Despite mixed reviews on the website, Harada sees the big-picture value in the site for college students.

“It is important for students to have a platform to voice their experiences with professors,” says Harada. “Any system can experience fraudulent to inaccurate information, but in my experience, I have not heard of or seen any concerns of fake reviews.”

Frank doesn’t want students to only take classes that seem the least difficult.

“They should take classes that are challenging, and base their decisions on that, rather than how easy it is,” says Frank.

However, Frank suggests that reviews cannot always be trusted and will occasionally lead students astray.

“Statistically, it’s hard,” says Frank. “It’s like saying which batch of apples taste best. Well, I only have five apples here, and they’re all good. And I have a hundred apples here, but there’s a couple that don’t taste good, and I grab the one that doesn’t taste good.”

Apart for some uninformed and biased comments, raters can still provide information that benefits both students and professors.

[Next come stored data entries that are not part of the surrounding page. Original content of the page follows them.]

Simulation summary

At the vdW-DF2 level, dicalcium cuprate (Immm) shows a lattice constant a of 3.323 Å, a b-axis length of 3.886 Å and a lattice parameter c of 12.409 Å. In the lab, Ca2CuO3 (Immm) shows a = 3.259, b = 3.779, c = 12.239 Å (diffraction, on the paper's own axes).
At the rVV10 level, dipotassium disilicate (Cc) shows a lattice constant a of 16.350 Å, a b-axis length of 11.319 Å, a lattice parameter c of 9.967 Å and a lattice angle β of 115.84 deg.
According to PBE, BaV2O8Se (Pnma) has a lattice constant a of 14.268 Å, a b-axis length of 5.419 Å and a lattice parameter c of 9.276 Å. Measurements on it find a = 13.929, b = 5.379, c = 8.985 Å (296 K, diffraction, on the paper's own axes).
According to r2SCAN+rVV10, Hf5Sn3 (P63/mcm) has a lattice constant a of 8.378 Å and a lattice parameter c of 5.682 Å. In experiments on it, a = 8.391, c = 5.823 Å (diffraction).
A C atom (in C14H16Ru; bonded to 2 C and Ru, and to 2 Ru of the surface) of reacted Ru(EtCp)2 (split into C14H16Ru (on Ru) and 2 × H (on Ru)) on pristine ruthenium (0001) substrate (surface concentration Γ = 0.99 nm⁻²) was studied in r²SCAN on r²SCAN+rVV10 geometries (remark: other products may be lower), where its initial-state Bader charge of C (no core hole) equals -0.23 e, its Bader atomic charge q(C) in the core-hole final state, hole charge counted equals -1.09 e and its extra electrons in the adsorbate's Bader volumes with the core hole relative to the ground state (overestimate of charge transfer) equals 0.84.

“He hasn’t updated his online stuff like articles/quizzes for a few years, though, so that was a little irritating,” an anonymous rater posted about Frank. “But it was still a great class.”

This coming semester, Frank says he will consider the comments on Rate My Professors and make some changes to his classes accordingly. For students who use the website, Frank suggests taking the reviews with a grain of salt.

“Rate My Professors is one factor, it certainly shouldn’t be the only factor,” says Frank. “I think students really need to look at a lot of different things besides just reading Rate My Professors.”